The Quebec Bar Association, along with the Montreal bar, said the current process is flawed and doesn’t respect the Canadian Constitution, making the province’s laws and decrees null and void.
In a motion filed last Friday and that names national assembly Speaker Jacques Chagnon and Justice Minister Stephanie Vallée, the bars state the problem is the laws are drafted in French and then translated into English only after the fact instead of simultaneously.
The bars argue legislators therefore never get to see the English version before a bill is passed.
According to an interpretation of Art. 133 of the 1867 British North America Act, while either language may be used in debates and pleadings, laws must be adopted in both English and French.
The bars say the resulting legislation deprives all Quebec litigants of the right to the same version of the law in accordance with constitutional norms.
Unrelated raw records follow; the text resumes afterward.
Q: What does LDA give for CaZrO$_{3}$ in its perovskite form ((001) film at +3% biaxial strain, space group Cc, pseudocubic axes a ≤ b, single domain at 0 K and fixed strain) (remark: not checked against measurements)?
A: The relative permittivity normal to the film between −1 and +1 MV/cm is 19.6, the out-of-plane induced polarization at 1 MV/cm (stiffer sense) is 1.64 μC/cm² and the stored energy density at an out-of-plane field of 1 MV/cm in the stiffer direction is 0.82 J/cm³.

Q: What does r2SCAN+rVV10 with PBEsol's Born charges and ε∞ give for a perovskite SrTiO$_{3}$/LaAlO$_{3}$ (001) superlattice (3 and 1 cation planes in turn, stress-free, space group P4bm, pseudocubic axes a ≤ b, single domain at 0 K and fixed strain) (remark: this method missed its lab check; omits the quantum motion that keeps real SrTiO3 non-polar)?
A: The mean out-of-plane relative permittivity over a field sweep of ±1 MV cm⁻¹ is 39.1, the polarization induced by 1 MV/cm (normal to the layers, in the stiffer sense) is 3.25 μC/cm², the energy density stored at 1 MV/cm (normal to the layers, in the stiffer sense) is 1.60 J/cm³, the polarization induced by 1 MV/cm (normal to the layers, in the softer sense) is 3.49 μC/cm² and the energy density stored at 1 MV/cm (normal to the layers, in the softer sense) is 1.76 J/cm³.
{"formula": "α-tungsten carbide", "measured": "a = 2.906, c = 2.837 Å (X-ray diffraction), density 15.72 g/cm³ (hexagonal)", "xc": "DFT (r2SCAN)", "cell parameter a [angstrom]": 2.917, "lattice constant c [angstrom]": 2.840, "mass per unit volume [g/cm³]": 15.54, "avg. NN distance r_NN [angstrom]": 2.203, "average distance between W and its 6 nearest neighbours [angstrom]": 2.203}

Au2SnInSb [No. 156]
functional: DFT-PBEsol
calculated electronic band gap: 0.00 eV

In3B4P4As3 [No. 160]
functional: HSE12s
calculated electronic band gap: 0.00 eV

AgGaC4N4 [P-43m]
functional: DFT-HSE06
calculated electronic band gap: 5.75 eV

TiTa5 [No. 10]
functional: DFT-HSE06
calculated electronic band gap: 0.00 eV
indium copper aluminum oxide InCuAl2O4 (space group P-6m2)
functional: WC
lowest zone-center optical phonon frequency (negative if imaginary): 54.10 cm-1

tungsten molybdenum oxide WMoO5 (space group Pmma)
functional: GGA-PBEsol
lowest zone-center optical phonon frequency (negative if imaginary): -332.4 cm-1

Cs2SnF4I2 (space group I4/mmm)
functional: PET-MAD-S 1.6+D3(BJ) (machine-learned potential)
lowest zone-center optical phonon frequency (negative if imaginary): -57.16 cm-1

Ir-Pt compound Ir6Pt (space group C2/m)
functional: GGA-PBEsol
lowest zone-center optical phonon frequency (negative if imaginary): 130.6 cm-1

First-principles data

Crystal; Symmetry; Case; Functional; Remark; E_vac − E_CBM [eV]
MoSeTe; #8; 2D sheet, 1 layer; HSE06@PBE; doubtful; 3.13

Computed values

Calculations on WMo2CrN4 (#156) with LDA (VWN) (remark: doubtful) yield a calculated band gap of 0.0 eV. With HSE06 hybrid DFT, we obtain for CSiO4 (#216) a calculated band gap of 7.6 eV. With rSCAN, we obtain for La4ZrSi2O12 (R-3) (-2.4% biaxial strain in the (0001) plane) a calculated band gap of 4.3 eV. Calculations on Ag2Bi (#191) with PBE+D3(BJ) yield a calculated band gap of 0.0 eV.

crystal & space group & case & method & remark & result \\
\hline
Mn$_{3}$Cr$_{5}$Co$_{4}$Ge$_{4}$ & No. 215 & - & LDA (VWN) & doubtful & N(E) within ~0.4 eV of E$_{F}$ 0.684 states/eV per atom; electron spin polarization in an energy window around E$_{F}$ 47.17 %; maximum site-projected spin moment 2.485 Bohr magnetons \\
MAX-phase Zr$_{2}$InN & - & P$_{\mathrm{N}}$, 1 out of 8 & DFT (LDA) & - & N(E) within ~0.4 eV of E$_{F}$ 0.426 states/eV per atom \\
Co$_{3}$CuS$_{8}$ & No. 148 & Se$_{\mathrm{S}}$ (next to 3 Co and 1 S), 1 out of 16 & AM05 & - & N(E) within ~0.4 eV of E$_{F}$ 0.575 states/eV per atom \\
Zr2Mo2C3 & R3m & neutral Zr vacancy (6-fold site), 28-atom cell & hybrid DFT (HSE06) & - & N(E) within ~0.4 eV of E$_{F}$ 0.384 states/eV per atom \\
Ge10Si5C & Pm & Al substituting for Ge (site 3 of 10), 1 in 20 & r²SCAN+SOC & - & N(E) within ~0.4 eV of E$_{F}$ 0.106 states/eV per atom \\
Zr$_{5}$CuSb$_{3}$ & No. 193 & Hf$_{\mathrm{Zr}}$ (8-fold site), 1 out of 20 & DFT (r2SCAN) & - & N(E) within ~0.4 eV of E$_{F}$ 0.547 states/eV per atom \\
TcSi & No. 198 & Zn$_{\mathrm{Si}}$, 1 out of 16 & r²SCAN+SOC & - & N(E) within ~0.4 eV of E$_{F}$ 0.665 states/eV per atom \\
SrCaRu4Ga10 & C2/m & - & HISS & - & N(E) within ~0.4 eV of E$_{F}$ 0.368 states/eV per atom \\
TiWO$_{4}$ & No. 30 & - & SCAN & - & N(E) within ~0.4 eV of E$_{F}$ 0.645 states/eV per atom \\
Li$_{2}$PdSb & No. 216 & V$_{\mathrm{Li}}^{×}$ (next to 4 Li and 4 Sb), cell size N$_{atoms}$ = 32 & hybrid DFT (HSE06) & - & N(E) within ~0.4 eV of E$_{F}$ 0.285 states/eV per atom \\
La$_{4}$Ru$_{4}$SnGeSi$_{2}$ & No. 107 & - & SG4 & - & N(E) within ~0.4 eV of E$_{F}$ 0.717 states/eV per atom \\
YbNi$_{2}$Ge$_{2}$ & No. 139 & - & MS-B86bl & - & N(E) within ~0.4 eV of E$_{F}$ 0.632 states/eV per atom \\
Ba$_{2}$Au$_{3}$Zn$_{4}$Ge & No. 115 & Ag$_{\mathrm{Au}}$ (5-fold site), 6.67% Ag substitution & DFT (PBEsol) & - & N(E) within ~0.4 eV of E$_{F}$ 0.490 states/eV per atom \\
Ni$_{3}$Fe$_{5}$ & No. 65 & - & WC & - & N(E) within ~0.4 eV of E$_{F}$ 1.017 states/eV per atom; electron spin polarization in an energy window around E$_{F}$ -28.35 %; maximum site-projected spin moment 2.495 Bohr magnetons \\
CaZn$_{2}$Ga$_{3}$ & No. 191 & - & DFT (PBEsol) & - & N(E) within ~0.4 eV of E$_{F}$ 0.340 states/eV per atom \\
L21 TiPd$_{2}$Al & - & Hf$_{\mathrm{Ti}}$, 1 out of 8 & DFT (PBEsol) & - & N(E) within ~0.4 eV of E$_{F}$ 0.721 states/eV per atom \\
Task: estimate the revPBE+D3 result for C15 LaRu2.
Answer: net magnetic moment 0.00 μB per atom

Task: estimate the PBEsol result for NbFeSb half-Heusler.
Answer: net magnetic moment 0.00 μB per atom

Task: estimate the r2SCAN+rVV10 result for Gd4GaSbS9 (Aea2) (remark: in its own antiferromagnetic order).
Answer: net magnetic moment 0.00 μB per atom

Q: What does OFR2 give for Cr23C6 (Fm-3m)?
A: The net magnetic moment is 0.00 μB per atom.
At the r2SCAN meta-GGA level, La2 O6 Sn1 Zn1 in R$\bar{3}$ shows a Zn NQCC (absolute value) of 4.07 MHz, a position of the highest-frequency peak in the zinc NQR spectrum of 1.22 MHz, a principal EFG component V$_{zz}$ at the Sn site of 2.04 ×10²¹ V/m², an EFG asymmetry parameter η at the Sn site of 0.00, a principal EFG component V$_{zz}$ at the O site of 5.21 ×10²¹ V/m² and an EFG asymmetry parameter η at the O site of 0.34.
At the r2SCAN meta-GGA level, Rh4 Sn3 Y1 in R$\bar{3}$m shows a 5p orbital population per Sn atom (occupied states) of 2.6 and an occupied Sn 5p band center relative to the Fermi level of -4.07 eV.
According to r2SCAN meta-GGA, Mo4 V5 W2 in C2/m has a Fermi-level density of states g(E$_F$) in the presence of SOC of 0.71 per eV per atom.
At the r2SCAN meta-GGA level, Sr2MgGa4Al3 in P-4m2 shows a formation energy of -0.41 eV per atom.
According to HSE06 hybrid DFT, Nb2 O9 Ra3 Zn1 in P$\bar{3}$m1 has a calculated bandgap energy of 4.35 eV.
At the r2SCAN meta-GGA level, O5 Pa1 Tc1 in C2/c shows a T$_C$ of 192 K, a mean-field ordering temperature of 275 K, a Weiss temperature of 275 K and a total magnon bandwidth W$_{mag}$ of 118 meV.
At the r2SCAN+U level, CaCoTeO6 in C2 shows a shear modulus G of 60.4 GPa, a Young's modulus of 155 GPa, a ν of 0.28, a ρ of 4.87 g/cc, a K of 108 GPa and a universal anisotropic index of 0.83.
According to HSE06 hybrid DFT, Cs3OsO5 in Cmcm has a calculated bandgap energy of 1.47 eV.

At the DFT-PBEsol level, LuScSi2O7 (space group C2, no. 5) (+1.6% biaxial strain in the (010) plane, other dimensions held) (remark: doubtful: the differences between the cells may be largely numerical noise or rounding) shows a m_e* of 2.25 m0.
According to PBE+D3, Mg2CdCaSe4 (space group Cm) (+1% biaxial strain in the (001) plane) has a m_e* of 0.19 m0.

In response, Valle told reporters at an event in her riding Monday the province intends to contest the bars’ challenge and their opinions on tardy translations.
“I think it’s important for citizens to know that laws are tabled, adopted and sanctioned in both official languages,” Valléesaid.
“The Quebec government respects its constitutional obligations and, obviously, we do not at all share the opinions of the Quebec bar.”
The bars gave the example of the adoption of a revision of Quebec’s Civil Code, which was sanctioned in February 2014. The English version wasn’t available until a month later.
“The English version … is not the work of the legislator, but rather the result of the interpretation made by the translators of the national assembly,” the bars wrote in their brief.
“It does not express the will of the legislator, because the legislator has never studied the English version.”
As a result, the bars noted there were three subsequent revisions in May 2014, December 2015 and December 2016 to correct mistakes.
The bars said they have tried over the years to find an out-of-court resolution that ensures Quebec respects constitutional guarantees.
That included a meeting last month, but the filing noted there was no solution.
In a motion seeking a declaratory judgment, the bars are asking the court to recommend the province be granted 18 months to set up a new translation arrangement.
As the matter is before the courts, the bars declined further comment.